Tsukiji, Tokyo's massive wholesale seafood market, is the center of the global trade in tuna. Here, 60,000 traders come each day to buy and sell seafood for Tokyo's 27 million mouths, moving more than 2.4 million kilograms of it in less than 12 hours. Boosters encourage the homey view that Tsukiji is Tokyo no daidokoro -- Tokyo's pantry -- but it is a pantry where almost $6 billion worth of fish change hands each year. New York City's Fulton Fish Market, the largest market in North America, handles only about $1 billion worth, and only about 13 percent of the tonnage of Tsukiji's catch.

Tuna are sold at a "moving auction." The auctioneer, flanked by assistants who record prices and fill out invoice slips at lightning speed, strides across the floor just above rows and rows of fish, moving quickly from one footstool to the next without missing a beat, or a bid. In little more than half an hour, teams of auctioneers from five auction houses sell several hundred (some days several thousand) tuna.

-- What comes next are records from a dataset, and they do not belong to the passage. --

Crystal; Symmetry; Case; Functional; Remark; Result
FeMnNi3; Imm2; -; r²SCAN; doubtful: it relaxed to a cell whose proportions differ from the given one's by over 8%; net magnetization 1.75 μ_B/atom
C5Nb2Ta4(110) slab; C2/m; thickness t = 9.0 Å; r2SCAN+SOC; doubtful: it includes the strain energy of another functional's geometry; surface formation energy 2.96 J m-2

formula, space group, case, functional, remark, result
ordered Pd4Te0.5S0.5, P-4, strained +3% in shear between [110] and [001], DFT-PBEsol, -, D(E) averaged from about 0.2 eV below to about 0.2 eV above EF 0.467 states/eV per atom; E_strain 1.964 meV/atom; σ_shear 1.327 GPa
V5Ir, Cmmm, "+3% biaxial strain in (100), no Poisson relaxation", DFT-r2SCAN, doubtful, E_strain 35.07 meV/atom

Computed values

| Formula | Space group | System | Theory | Remark | Result | observed |
|---|---|---|---|---|---|---|
| Sr2Au2SSeF2 | P4mm | - | TPSS | - | atomic volume 19.4 Å³ per atom | - |
| Mn2FeSn | F-43m | - | hybrid DFT (HSE06) | without LO-TO splitting | highest phonon wavenumber at q = 0 (without LO–TO splitting) 196 cm-1 | - |
| Ga4PN3 | Cm | - | DFT (LDA) | - | mixing energy relative to GaN and GaP in the P63mc structure 214.8 meV/atom | - |
| NbNiGe | P63mc | - | PET-OMat-S (machine-learned potential) | - | heat of formation -0.41 eV/atom | - |
| CaNi4O8 | R-3m | +1% equibiaxial strain in (0001) | mBEEF | - | magnetic moment 0.15 μ_B/atom | - |
| AgInC4N4 | P-43m | - | DFT (PBEsol) | - | atomic volume 25.4 Å³ per atom | - |
| Sr2AuAs | R-3m | - | DFT (LDA) | doubtful: it includes the strain energy of another functional's geometry | heat of formation -0.85 eV/atom | - |
| HfTaW2Si2 | Fmm2 | - | hybrid DFT (HSE06) | - | atomic volume 15.6 Å³ per atom | - |
| Nb3Ru | Fm-3m | at 5 GPa | hybrid DFT (HSE06) | - | atomic volume 16.0 Å³ per atom | - |
| ordered Sn1.5Si1.5N4 | R-3m | - | hybrid DFT (HSE06) | - | density 6.242 g/cm^3; mean nearest-neighbour (NN) spacing 1.948 angstrom; a-axis lattice constant 5.873 angstrom; c-axis lattice parameter 14.76 angstrom; avg. 1NN shell distance (Sn site) 2.069 angstrom | - |
| CaPbCdO2I2 | Cm | - | MS-B86bl | - | heat of formation -1.32 eV/atom | - |
| CoTe | P63/mmc | on the lattice of CrTe | MS-PBEl | - | magnetic moment 0.68 μ_B/atom | - |
| ordered In0.25Ga0.75P0.75As0.25 | Cm | - | TASK | - | computed smallest valence-to-conduction band gap at the same k-point 1.983 eV | - |
| 3R-WS2 | R3m | +3% biaxial strain in the (0001) plane | r²SCAN+D3(BJ) | without LO-TO splitting | highest phonon wavenumber at q = 0 (without LO–TO splitting) 425 cm-1 | WS2 (P63/mmc): highest zone-centre phonon 438 cm⁻¹ (at 300 K, by infrared reflectance, on a pressed pellet) |
| BeOsSi | I4mm | - | DFT (PBEsol) | - | m_h* (harmonic average over directions) 0.310 m₀; G_VRH 202.0 GPa; Young's modulus (Voigt–Reuss–Hill average) 480.5 GPa; second-order elastic constant C11 483.4 GPa; second-order elastic constant C12 140.2 GPa | - |
| Ag2TaAsO6 | P-1 | - | AM05 | - | conduction-band effective mass 0.58 m₀ | - |
| ScZrTi2Bi2 | I4mm | - | DFT (PBEsol) | without LO-TO splitting | highest phonon wavenumber at q = 0 (without LO–TO splitting) 272 cm-1 | - |
| ScInO3 | R-3 | - | DFT (r2SCAN) | without LO-TO splitting | highest phonon wavenumber at q = 0 (without LO–TO splitting) 632 cm-1 | - |
| Cu2HgPbS2Se2 | Fmm2 | - | HLE17 | - | density of electronic states g(E) within roughly 0.2 eV on either side of the Fermi level 0.242 states/eV per atom | - |
| TaO | P4/nmm | under uniaxial strain of +1.2% in the [001] direction | DFT (LDA) | - | density of electronic states g(E) within roughly 0.2 eV on either side of the Fermi level 0.600 states/eV per atom; Fermi velocity averaged over the Fermi surface 4.258 10⁵ m/s; E(ε) − E(0) 1.450 meV/atom; σ (uniaxial, tension positive) 3.235 GPa | - |
| Sc2AgGa3 | P3m1 | - | DFT (PBEsol) | - | ρ(300 K) 25.8 μΩ cm | - |
| gray tin (Sn) | - | - | DFT (PBEsol) | - | density of electronic states g(E) within roughly 0.2 eV on either side of the Fermi level 0.070 states/eV per atom | - |
| TiIn3 | I4/mmm | - | PET-MAD-S 1.6 (machine-learned potential) | - | heat of formation -0.13 eV/atom | - |
| TiAu2Zn | P4/mmm | same cell size and shape as ScAu2Zn | OFR2 | - | magnetic moment 0.25 μ_B/atom | - |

Calculated properties

crystal, symmetry, system, functional, remark, result
Zr2CN, P4/mmm, "(100) surface, ending in half a plane of ZrC over ZrN", r2SCAN meta-GGA, -, Δz of surface Zr (positive away from the slab center) -0.27 Å; Δz of surface C (positive away from the slab center) -0.13 Å
monoclinic zirconium oxide, -, defect pair of a magnesium-on-zirconium substitution and a vacancy on the oxygen sublattice, HSE06 hybrid DFT, the host may rearrange around Mg_Zr–v_O(+2), "pairing energy (Mg_Zr× + V_O•• → (Mg_Zr-V_O)••, energy released on pairing) 0.95 eV"
hexagonal indium manganite, P63cm, "(21-30) surface plane, terminated by half a layer of O over 0.5 Mn (out of MnInO), half a layer of O, Mn0.5InO2 (out of MnInO3) and MnInO3, from the bulk band edges", r2SCAN+U, -, IP 5.58 eV
CuMgO2, Cmme, "(201) surface, ending in O over Cu2Mg2O2", r2SCAN meta-GGA, -, Δz of surface O (positive away from the slab center) -0.01 Å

Computed values

compound	space group	case	expt.	functional	remark	result
LiScTaCoCu2Al3	No. 6	-	-	HSE06	-	volume 15.1 A^3/atom
TiMn2Ga	No. 225	at the lattice parameters of TiRu2Ga	-	PBEsol+DMFT	-	largest long-lived d-shell local moment in the paramagnetic state 1.917 μ_B; largest instantaneous d-shell magnetic moment 2.670 μ_B; quasi-particle mass in units of the bare band mass 3.784
WSSe	No. 6	-	-	GFN1-xTB (tight binding)	doubtful: it relaxed to a cell whose proportions differ from the given one's by over 8%	electron band mass 0.74 m_e
Ba4Pt2AuZn	No. 187	(11-20) biaxial strain, ε∥ = +2.4%, ε⊥ = 0	-	r2SCAN	-	average nearest-neighbour interatomic distance 3.033 angstrom; shortest Au–neighbor distance in the first coordination shell 2.725 angstrom; maximum first-shell Au–neighbour separation r_max 2.728 angstrom
Sc3InO	No. 221	+1.5% uniaxial strain parallel to [111]	-	r2SCAN	-	volume 17.7 A^3/atom
TaTi5C4	P3m1	-	-	r2SCAN+D3(BJ)-ATM	-	formation enthalpy -0.81 eV atom⁻¹
Ge2Sb4SeTe7	No. 6	applied [010]–[001] shear of +2.25%	-	B3LYP	doubtful	calculated band gap 0.82 eV
CaMn3SiGe3O12	R-3	-	-	PET-OMat-S (machine-learned potential)	not the ground state; without LO-TO splitting	ω_max(Γ) 709 cm-1
Ta5Al	No. 12	P = 3 GPa	-	PBEsol	-	density of states N(E) averaged over approximately EF ± 0.2 eV 0.797 states/eV per atom
TiSTe	No. 156	(0001) biaxial strain, ε∥ = +3.6%, ε⊥ = 0	-	HSE06+D3(BJ)	-	calculated band gap 0.25 eV
Pt2Ni3Al5	No. 12	ε_biax = +3% in the (001) plane	-	r2SCAN	-	lattice constant a 13.16 angstrom; cell length b 4.247 angstrom; c-axis length 5.077 angstrom; calculated density 8.700 g/cc; average nearest-neighbour interatomic distance 2.493 angstrom; shortest Ni–neighbor distance in the first coordination shell 2.461 angstrom
Co6AlGa	No. 123	ε_biax = -0.75% in the (110) plane	-	PBEsol+DMFT	-	largest long-lived d-shell local moment in the paramagnetic state 0.857 μ_B; largest instantaneous d-shell magnetic moment 1.604 μ_B; quasi-particle mass in units of the bare band mass 2.038
Ti5W4	No. 164	-	-	PBEsol	-	calculated density 11.41 g/cc; average nearest-neighbour interatomic distance 2.603 angstrom; lattice constant a 4.506 angstrom; c-axis length 8.070 angstrom; average distance from the Ti site to its 8 nearest neighbors 2.759 angstrom
LaTiP2	No. 166	-	-	HSE06	-	density of states N(E) averaged over approximately EF ± 0.2 eV 0.394 states/eV per atom; Fermi velocity averaged over the Fermi surface 6.066 10⁵ m/s
Ca2CdPSb	No. 36	+0.5% uniaxial strain parallel to [100]	-	r2SCAN	doubtful	electron band mass 0.21 m_e
Ca7Bi3O2	No. 139	ε_biax = +2.4% in the (001) plane	-	r2SCAN	-	density of states N(E) averaged over approximately EF ± 0.4 eV 0.432 states/eV per atom; mean in-plane normal stress in the tension-positive convention 1.424 GPa
RhFe	No. 141	-	RhFe (CsCl-type, Pm-3m): saturation moment per atom = 1.85 μB (polycrystal, 52.0 at.% Rh; high-temperature ferromagnetic phase, extrapolated to 0 K, magnetization)	optPBE-vdW	-	net spin moment 1.40 μB per atom
Ba2GaNbO6	No. 123	-	-	PBEsol	without LO-TO splitting	ω_max(Γ) 689 cm-1
CdSb2	No. 205	-	-	PET-MAD-S 1.6 (machine-learned potential)	-	formation enthalpy 0.15 eV atom⁻¹
LiAlTiSe4	No. 82	-	-	CAM-B3LYP	-	calculated band gap 5.32 eV
FeMnPtAu5	No. 25	-	-	HISS	-	net spin moment 1.05 μB per atom
AgAu2Sn	Cmc21	-	-	HISS+SOC	-	volume 19.5 A^3/atom
RbKS	No. 62	-	-	SCAN	-	harmonic mean of the directional hole effective masses 1.807 m_e
VFe2Pd6	No. 69	-	-	PET-OMat-S (machine-learned potential)	-	volume 14.4 A^3/atom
Computed values

compound, case, functional, remark, result
"amorphous multicomponent oxide with In, Ga and Zn cations in a mole ratio of 1:4:1", "O atom (bonded to 3 Ga; to 1 In and 3 Ga without the defect; 3.04 Å from the defect) at interstitial H (charge +1; as a hydroxyl; nearest metals Ga at 2.4 Å, Ga at 2.6 Å, In at 2.6 Å, Ga at 2.8 Å and Ga at 2.9 Å)", DFT-r2SCAN, such values missed their lab check; a learned potential made the glass; includes a lasting rearrangement of the glass, nuclear quadrupole coupling constant C_Q of ¹⁷O 6.06 MHz; electric field gradient asymmetry parameter 0.65
"amorphous multicomponent oxide with In, Ga and Zn cations in a mole ratio of 2:1:1", "O atom (bonded to 1 Ga and 3 Zn; 3.02 Å from the defect) at an O vacancy (charge +2; the missing O was bonded to 1 In, 2 Ga and 1 Zn; nearest metals Ga at 2.1 Å, Ga at 2.2 Å, In at 2.7 Å, Ga at 3.0 Å and Zn at 3.1 Å)", LAK on r2SCAN geometries, such values missed their lab check; a learned potential made the glass; includes a lasting rearrangement of the glass, nuclear quadrupole coupling constant C_Q of ¹⁷O 3.29 MHz
"InGaZnO4 (amorphous, quench rate = 270 K/ps)", "O atom (bonded to 1 In, 1 Ga and 2 Zn; 3.69 Å from the defect) at an O vacancy holding one H (charge +1; as H on metal; the missing O was bonded to 2 In and 2 Ga; nearest metals Ga at 1.8 Å, In at 2.1 Å, Ga at 2.3 Å, In at 2.5 Å and In at 3.6 Å)", LAK on r2SCAN geometries, such values missed their lab check; a learned potential made the glass, nuclear quadrupole coupling constant C_Q of ¹⁷O 2.59 MHz
"amorphous multicomponent oxide with In, Ga and Zn cations in a mole ratio of 3:1:1", "O atom (bonded to 2 In and 1 Ga; 2.70 Å from the defect) at interstitial H (charge -1; as H on metal; nearest metals Ga at 1.6 Å, Ga at 2.1 Å, Ga at 3.1 Å, In at 3.2 Å and In at 3.2 Å)", HSE06 on r2SCAN geometries, such values missed their lab check; a learned potential made the glass; usually not the lowest form at this charge, nuclear quadrupole coupling constant C_Q of ¹⁷O 5.07 MHz
"amorphous multicomponent oxide with In, Ga and Zn cations in a mole ratio of 5:1:6", "O atom (bonded to 2 In and 2 Zn at 1.93 to 2.44 Å), defect-free, quenched sample 3", HSE06 on r2SCAN geometries, such values missed their lab check; a learned potential made the glass, nuclear quadrupole coupling constant C_Q of ¹⁷O 2.63 MHz
"amorphous multicomponent oxide with In, Ga and Zn cations in a mole ratio of 10:1:1", "O atom (bonded to 3 In and 1 Zn; 3.27 Å from the defect) at an O vacancy holding two H (charge +2; as one H on metal and a hydroxyl; the missing O was bonded to 2 In, 1 Ga and 1 Zn; nearest metals In at 2.1 Å, Zn at 2.2 Å, In at 2.2 Å, Ga at 2.4 Å and Ga at 3.7 Å)", LAK on r2SCAN geometries, such values missed their lab check; a learned potential made the glass, nuclear quadrupole coupling constant C_Q of ¹⁷O -1.72 MHz
amorphous In-Ga-Zn oxide (In:Ga:Zn = 2:1:2), "O atom (bonded to 2 In, 1 Ga and 1 Zn; 3.00 Å from the defect) at interstitial H (charge +1; as a hydroxyl; nearest metals In at 2.6 Å, Zn at 2.7 Å, In at 2.7 Å, In at 2.7 Å and In at 2.8 Å)", LAK on r2SCAN geometries, such values missed their lab check; a learned potential made the glass, nuclear quadrupole coupling constant C_Q of ¹⁷O -1.54 MHz
"amorphous multicomponent oxide with In, Ga and Zn cations in a mole ratio of 1:1:4", "O atom (bonded to 1 In and 3 Zn at 1.90 to 2.33 Å), defect-free, quenched sample 3", r2SCAN with semicore states, such values missed their lab check; a learned potential made the glass, nuclear quadrupole coupling constant C_Q of ¹⁷O -0.98 MHz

First-principles data

Q: What does DFT (PBEsol) give for tetragonal Mn2CoNi (110) (P4/mmm) (thickness t = 8.1 Å)?
A: The net moment is 2.07 μB/atom.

Calculated properties

According to r²SCAN, a neutral Li interstitial in MnMoO4 in P2/c (24-atom cell) (remark: not the ground state) has a total magnetization of the cell of 11.01 Bohr magnetons and a highest spin moment of any atom of 2.472 Bohr magnetons.

At the optB86b-vdW level, AgCu$_3$Co$_4$ in P$\bar{6}$m2, hexagonal (remark: doubtful: it includes the strain energy of another functional's geometry) shows a ΔH$_{mix}$ relative to CoAg (P$\bar{6}$m2) and CoCu (P$\bar{6}$m2) of 24.09 meV atom⁻¹.

At the PBE level, the (11$\bar{2}$0) face of molybdenum monophosphide (MoP) in P$\bar{6}$m2, hexagonal (14.6 Å film) shows a surface energy per unit area of 2.40 J/m^2.

At the PBE+D3(BJ) level, Ga$_3$In$_3$Se$_4$Te$_2$ in Cm, monoclinic shows a ΔE$_f$ of -0.43 eV per atom.

In experiments on W (Im-3m), the mean surface energy is 2.9 J/m² (crystal-vapour). According to PBE, the (311) face of wolfram (W) in Im$\bar{3}$m, cubic (6.7 Å film) has a surface energy per unit area of 3.83 J/m^2.

According to HSE06, a 2D slab of CrVBr$_3$Cl$_3$ (remark: doubtful: it includes the strain energy of another functional's geometry) has a mixing enthalpy ΔH$_{mix}$ with respect to VCrCl$_6$ and VCrBr$_6$ in the same 2D structure of -62.79 meV atom⁻¹.

At the PBE level, a neutral Ge-site vacancy (V$_{\mathrm{Ge}}$) (next to 6 Pd and 3 Ti) in PdTiGe in P31m, trigonal (27-atom cell, from the pure elements) (remark: doubtful: it includes the strain energy of another functional's geometry) shows a formation energy E$_f$ of 0.74 eV.

According to r2SCAN+rVV10, Ti$_5$TaC$_4$Si$_2$ in P3m1, trigonal (remark: doubtful: it includes the strain energy of another functional's geometry) has a ΔE$_f$ of -0.92 eV per atom.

- yttrium orthoscandate [Ibca, orthorhombic]: an optimally tuned hybrid with spin-orbit coupling theoretical energy band gap 6.41 eV [expt.: YScO3 (amorphous): band gap = 6.0 eV (film)]
- SmAgO2 [R-3m, rhombohedral]: hybrid DFT (HSE06) (remark: 4f moments left out) total magnetic moment per atom 0.00 μB per atom
- orthorhombic lanthanum lutetium oxide, (1 2 1) slab: r²SCAN+rVV10 γ_surf 1.40 J/m2
- π-gadolinium orthoborate [C2/c, monoclinic]: DFT (r2SCAN) elastic shear modulus 95 GPa, elastic modulus (E) 241 GPa
- CaMgAl [Imma, orthorhombic]: r²SCAN+rVV10 elongation of the Wulff shape 1.01, flatness of the Wulff construction 1.06, area-weighted mean surface energy from the Wulff construction 0.932 J/m2, formation energy of a 5-nanometer particle -0.041 eV per atom, sphericity of the equilibrium crystal shape 0.97
- TaSn2 [P6222]: DFT (r2SCAN) volumetric mass density 11.27 g/cc, energy relative to the most stable decomposition products 169 meV per atom, atomization energy per atom 4.69 eV per atom, DOS(EF) 0.57 per eV per atom
- Co4Au5 [I4/mmm, tetragonal], (1 1 0) slab: DFT (r2SCAN) (remark: perhaps lowered by a distortion) γ_surf 1.08 J/m2
- Cu16In7VO32 [C2]: DFT (r2SCAN) (remark: the magnetic order is undecided) total magnetic moment per atom 0.11 μB per atom
- CaY2Ge4O12 [P4/nbm, tetragonal], (1 1 0) slab: DFT (r2SCAN) γ_surf 1.19 J/m2
- La5Mo2O12 [C2/m, monoclinic], (1 1 -1) slab: DFT (r2SCAN) γ_surf 0.96 J/m2
- Mg2HgZn2Se5 [I-4m2, tetragonal]: DFT (r2SCAN) energy cost of the most favourable interchange of two atoms of different species -0.03 eV
- Ti2Ge [P63/mmc, hexagonal]: DFT (r2SCAN) total magnetic moment per atom 0.00 μB per atom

compound; space group; system; theory; remark; result
YAuCuSi2; I-4m2; -; PET-OMAD-S (machine-learned potential); without LO-TO splitting; top zone-centre optical mode 480 cm^-1
orthorhombic PbCaBa; Pnma, no. 62; In atom occupying a Pb lattice site, 1 in every 8 substituted; PET-OMat-S (machine-learned potential); -; substitution energy 0.83 eV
| Compound | System | Method | Remark | Result |
|---|---|---|---|---|
| a-HfO$_{2}$ (initially 6.7 OH/nm²) with 5.0 OH/nm² replaced by Br | reaction OH(surface) + 1/2 Br2(g) → Br(surface) + 1/2 O2(g) + 1/2 H2(g), surface unit cell of 1.20 nm² | r2SCAN+rVV10 | not checked against measurements; a rebuilt layer, which a real surface needn't reach; one patch of a glass that a learned potential made | mean reaction energy (from zero up to this coverage) 1.69 eV |
| β-Si$_{3}$N$_{4}$(0001) with 6.0 OH/nm² and 6.0 NH/nm² | reaction O-H* + HfCp(OMe)3 → O-Hf(OMe)3* + CpH (HfCp(OMe)3 = (cyclopentadienyl)trimethoxohafnium), 1.50 nm² periodic slab, gas held at 10 Pa | transition-state theory on HSE06-D3(BJ)//r2SCAN+rVV10 | r2SCAN+rVV10 missed its lab check on sticking probabilities; a higher saddle may lie on the way; the slab has a lower form; with estimated vibrations | log10 of the rate constant of the reaction from the adsorbed state in s⁻¹ (250 °C) 2.7 |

compound, space group, system, method, remark, result, measured
O2 Pb1 Zn1, P4mm, -, DFT (PBE), doubtful: it includes the strain energy of another functional's geometry, ΔEf -1.0 eV/atom, -
In2GaAlSb4, P-4m2, -, DFT-LDA, -, c44 32.94 GPa; Hill-averaged Poisson ratio 0.284; Vickers hardness HV from an empirical formula 3.906 GPa; longitudinal sound speed in the polycrystalline material 3.957 km s⁻¹; shear sound speed (polycrystalline) 2.175 km s⁻¹; elastic Debye temperature θD 230.1 K, -
Hf3TiO8, Immm, +2.25% biaxial strain in the (001) plane, DFT (PBEsol), -, longest Ti bond length in the first coordination shell 2.076 Å; (001) out-of-plane strain -0.776 %, -
HfGe2SiO8, Pm, +0.8% biaxial strain in the (001) plane, r2SCANh, -, calculated minimum direct band gap 3.406 eV, -
Fe1 Pt2, P3̄m1, constrained to the FeCo₂ lattice, DFT (PBE), -, density of states N(E) averaged over approximately EF ± 0.2 eV 0.940 states/eV per atom; mean Fermi speed 4.782 10⁵ m/s; spin polarisation in the vicinity of the Fermi level 2.80 %; largest local magnetic moment (spin contribution) 2.403 Bohr magnetons, -
Be1 Cd3 Se2 Te2, P3m1, -, SevenNet-0 (machine-learned potential), doubtful: the cell is unstable against strain in DFT, incompressibility 39 GPa, -
PdNiSi2, Pmn21, +3% uniaxial strain along [001], DFT (PBE), -, "density of states N(E) averaged over approximately EF ± 0.2 eV 0.277 states/eV per atom; E_strain 4.847 meV/atom; uniaxial stress (+ tensile, − compressive) 3.643 GPa", -
Nb4 Ru8 Ta1 Ti3, P4mm, +0.5% isotropic strain within the (100) plane, DFT (r2SCAN), -, atomic volume 15 Å3/atom, -
Mn2NiGaN, P4/mmm, -, DFT (r2SCAN), -, net magnetic moment μ 1.1 μB per atom, -
Mo1 O6 Se1, P4/mmm, pressurized to 2.5 GPa, DFT (PBEsol), -, atomic volume 13 Å3/atom, -
W4SSe7, P3m1, +2% biaxial strain in the (0001) plane, PBE+D3(BJ), -, calculated VBM–CBM gap 0.5 eV, -
Ge6 Ta3 V7, P6̄2m, +4.5% isotropic strain within the (101̄0) plane, DFT (PBEsol), -, unit-cell parameter c 5.149 Å; density ρ 9.072 g cm⁻³; mean NN distance 2.532 Å; shortest Ta nearest-neighbour distance 2.556 Å; longest Ta bond length in the first coordination shell 3.383 Å; (101̄0) out-of-plane strain -2.712 %, -
Al1 Cu1 Ti2, Cmmm, pressurized to 2 GPa, MACE-MPA-0 (machine-learned potential), -, atomic volume 15 Å3/atom, -
K1 La1 O6 Ru2, Imm2, -, hybrid DFT (HSE06), "doubtful: a missing or small moment may come from starting with too little spin, or none", net magnetic moment μ 0.0 μB per atom, -
Ga1 Te1, -, 2D form, MS2, -, conduction-band effective mass 0.27 mₑ, -
K3 Nb2 O9 Ta1, Cm, -, DFT (r2SCAN), -, ΔEf -2.8 eV/atom, -
CsCl-type LaHg, -, -, DFT (r2SCAN), -, ΔEf -0.6 eV/atom, -
As1 K1 O2, R3̄m, -, rev-vdW-DF2, -, conduction-band effective mass 0.37 mₑ, -
Cs1 Se6 Te2, R3̄m, -, DFT (r2SCAN), -, ΔEf -0.1 eV/atom, -
C1 O2, P4₂/mnm, pressurized to 4.5 GPa, PET-MAD-S 1.6 (machine-learned potential), without LO-TO splitting, highest optical phonon frequency at Γ 1296 cm^-1, "C1 O2 (alpha-C1 O2 (cubic), Pa-3): highest zone-centre phonon 2344 cm⁻¹ (film, 65 K, infrared transmission spectroscopy)"
Ge1 Mo1 Si1 Zr1, Pmmm, pressurized to 12 GPa, DFT-LDA, -, calculated VBM–CBM gap 0.0 eV, -
HfZr3O8, Pmm2, "-2.4% uniaxial strain along [010], other dimensions held", DFT (PBEsol), -, conduction-band effective mass 0.80 mₑ, -
Ag3 K1 Se2, C2/m, -, DFT (PBEsol), -, shortest Se nearest-neighbour distance 2.581 Å; longest Se bond length in the first coordination shell 2.726 Å, -
CdZnHg2Te4, P-42m, -, DFT-LDA, without LO-TO splitting, highest optical phonon frequency at Γ 173 cm^-1, -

Successful buyers whip out their cellphones, calling chefs to tell them what they've got. Meanwhile, faxes with critical information on prices and other market conditions alert fishers in distant ports to the results of Tsukiji's morning auctions. In return, Tsukiji is fed a constant supply of information on tuna conditions off Montauk, Cape Cod, Cartagena, Barbate, and scores of other fishing grounds around the world.

Tsukiji is the command post for a global seafood trade. In value, foreign seafood far exceeds domestic Japanese products on the auction block. (Tsukiji traders joke that Japan's leading fishing port is Tokyo's Narita International Airport.) On Tsukiji's slippery auction floor, tuna from Massachusetts may sell at auction for over $30,000 apiece, near octopus from Senegal, eel from Guangzhou, crab from Sakhalin, salmon from British Columbia and Hokkaido, snapper from Kyushu, and abalone from California.

Given the sheer volume of global trade, Tsukiji effectively sets the world's tuna prices. Last time I checked, the record price was over $200,000 for a particularly spectacular fish from Turkey -- a sale noteworthy enough to make the front pages of Tokyo's daily papers. But spectacular prices are just the tip of Tsukiji's influence. The auction system and the commodity chains that flow in and out of the market integrate fishers, firms, and restaurants worldwide in a complex network of local and translocal economies.

As an undisputed hub of the fishing world, Tsukiji creates and deploys enormous amounts of Japanese cultural capital around the world. Its control of information, its enormous role in orchestrating and responding to Japanese culinary tastes, and its almost hegemonic definitions of supply and demand allow it the unassailable privilege of imposing its own standards of quality -- standards that producers worldwide must heed.